Between October 2020 and November 2021, she entered the store in the Stonestown Galleria, brought items to the self-checkout, scanned them, and inserted “a single coin or bill” into the machine before leaving the store, jurors determined. In all, prosecutors said Graves stole from the same Target store 120 times in just over a one-year period, KRON-TV reported.
She was later seen selling her stolen goods at UN Plaza in the city, prosecutors wrote in the release. Graves was also convicted of one count of misdemeanor petty theft for stealing from a San Francisco-based Abercrombie and Fitch store, the release noted.

“Individuals such as Aziza Graves commit egregious thefts through brazen and repeated conduct that greatly impacts retailers’ ability to operate and serve the general public in their area,” District Attorney Brooke Jenkins said in a statement released following the conviction. “These crimes demand accountability and we need to send the message to others who engage in open and brash thefts that, with the support of our local law enforcement partners, our office will continue to pursue and prosecute those involved.”

Graves’ sentencing is set May 24 and she faces more than three years in prison, prosecutors said.

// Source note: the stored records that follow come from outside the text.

Calculated properties

GGA-PBEsol predicts that hexagonal MgV₄GaC₂ in P-6m2 (remark: without LO-TO splitting) has a highest-frequency Γ mode without LO–TO splitting of 726 cm⁻¹.

MACE-MPA-0 (machine-learned potential) gives monoclinic Hf₃SnO₈ in P2 an E_mix (ref. SnO₂ and HfO₂, both Pbcn) of 20.30 meV/atom.

GGA-PBEsol gives rhombohedral CsScSeTe in R3m an elastic constant C13 of 23.11 GPa, an elastic constant C33 of 77.34 GPa, an elastic constant C44 of 24.38 GPa, a Hill-averaged Poisson ratio of 0.253, a longitudinal acoustic velocity (polycrystalline average) of 3.592 km/s and a polycrystalline transverse sound velocity of 2.066 km/s.

r²SCAN gives VIrCo in P63/mmc (-1.5% biaxial strain in the (0001) plane) (remark: without LO-TO splitting) a highest-frequency Γ mode without LO–TO splitting of 322 cm⁻¹.

rVV10 predicts that ZrPtS4 in Cm has a density of electronic states g(E) within roughly 0.2 eV on either side of the Fermi level of 0.358 states/eV per atom, a shear modulus (VRH average) of 17.21 GPa, an E_Hill of 45.77 GPa and a Hill-averaged Poisson ratio of 0.330.

GGA-PBEsol predicts that orthorhombic GeSi₃C₃Sn in Amm2 has a density of electronic states g(E) within roughly 0.2 eV on either side of the Fermi level of 0.109 states/eV per atom, a shear modulus (VRH average) of 83.02 GPa, an E_Hill of 208.5 GPa, a Hill-averaged Poisson ratio of 0.256, a Vickers hardness predicted by an empirical model of 12.54 GPa and a longitudinal acoustic velocity (polycrystalline average) of 7.375 km/s.

GGA-PBEsol gives Pd2Cu2Sn in I4mm (on the lattice of Au2Cu2Sn) (remark: without LO-TO splitting) a highest-frequency Γ mode without LO–TO splitting of 160 cm⁻¹.

r2SCAN+D3(BJ)-ATM gives MgBe2ZnS4 in P-42m an average electron effective mass of 0.50 mₑ.

rVV10 predicts that monoclinic HfPtS₃Se in Cm (remark: doubtful: it relaxed to a cell whose proportions differ from the given one's by over 8%) has a ΔH_f of -1.04 eV per atom.

HSE gives monoclinic PdCu₂ in C2/m (uniaxial ε_[100] = +2.4%, ε_⊥ = 0) a density of electronic states g(E) within roughly 0.2 eV on either side of the Fermi level of 0.216 states/eV per atom, an energy difference ΔE with respect to the unstrained lattice of 4.646 meV/atom and a uniaxial stress (tension positive) of 4.613 GPa.

TM gives hexagonal BaAu₃B₂ in P6/mmm a density of electronic states g(E) within roughly 0.2 eV on either side of the Fermi level of 0.384 states/eV per atom.

optB88-vdW gives orthorhombic Al₂S₂BrI in Pmm2 an atomic volume of 24.9 Å3/atom.

r2SCAN+rVV10 predicts that WSTe in P-6m2 has an atomic volume of 21.5 Å3/atom.

PET-MAD-S 1.6 (machine-learned potential) gives monoclinic Rb₂SrPb₂Se₄ in C2/m a K_0 of 18 GPa.

HSE gives Ag2InSnSb2 in R3m (-2.25% uniaxial strain along [0001]) an atomic volume of 25.7 Å3/atom.

PET-OMat-S (machine-learned potential) gives tetragonal Ti₂WNi in P4/mmm an atomic volume of 14.9 Å3/atom.

r²SCAN gives monoclinic PTeSe in C2/m an atomic volume of 26.3 Å3/atom.

HSE predicts that tetragonal CuCd₂GaTe₄ in I-4 has a density ρ of 5.765 g/cc, an average nearest-neighbor distance of 2.670 Å, an a of 6.327 Å, a lattice parameter c of 12.50 Å and a mean bond length between the Te site and its 4 nearest neighbours of 2.733 Å.

GGA-PBEsol predicts that hexagonal TaIrCo in P6₃/mmc has an atomic volume of 13.6 Å3/atom.

r2SCAN+D3(BJ)-ATM gives HgIn4As4O in R3m (remark: doubtful: it includes the strain energy of another functional's geometry) a ΔH_f of -0.36 eV per atom.

DFT-LDA predicts that rhombohedral BaCa₃Pb₈ in R32 has a density of electronic states g(E) within roughly 0.4 eV on either side of the Fermi level of 0.443 states/eV per atom.

HSE06+D3(BJ) predicts that orthorhombic BiN₂F₅ in Immm (+1.2% shear deformation between [010] and [100]) (remark: doubtful: the differences between the cells may be largely numerical noise or rounding; without LO-TO splitting) has a highest-frequency Γ mode without LO–TO splitting of 2480 cm⁻¹.

PBEsol+DMFT gives Pd5Ge in R32 a largest persistent d-electron local moment in the paramagnet of 0.034 μB, a largest equal-time local magnetic moment of any d shell of 0.697 μB and a quasi-particle mass in units of the bare band mass of 1.078.

r²SCAN gives rhombohedral CaMg₂WO₆ in R3 a static dielectric constant κ of 14.4.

In a separate article, USA Today noted that California lawmakers are considering a bill could lead to fewer self-checkout kiosks in the Golden State. Senate Bill 1446, part of a bill package introduced by California State Senator Lola Smallwood-Cuevas in February, would require many large grocery and drug retail stores to staff up their self-checkout stations.

Experts say the bill could result in more stores moving away from the technology, which aims to reduce labor costs. But critics say the bill would impose unnecessary regulations on stores that are already starting to limit or scale back their use of such terminals.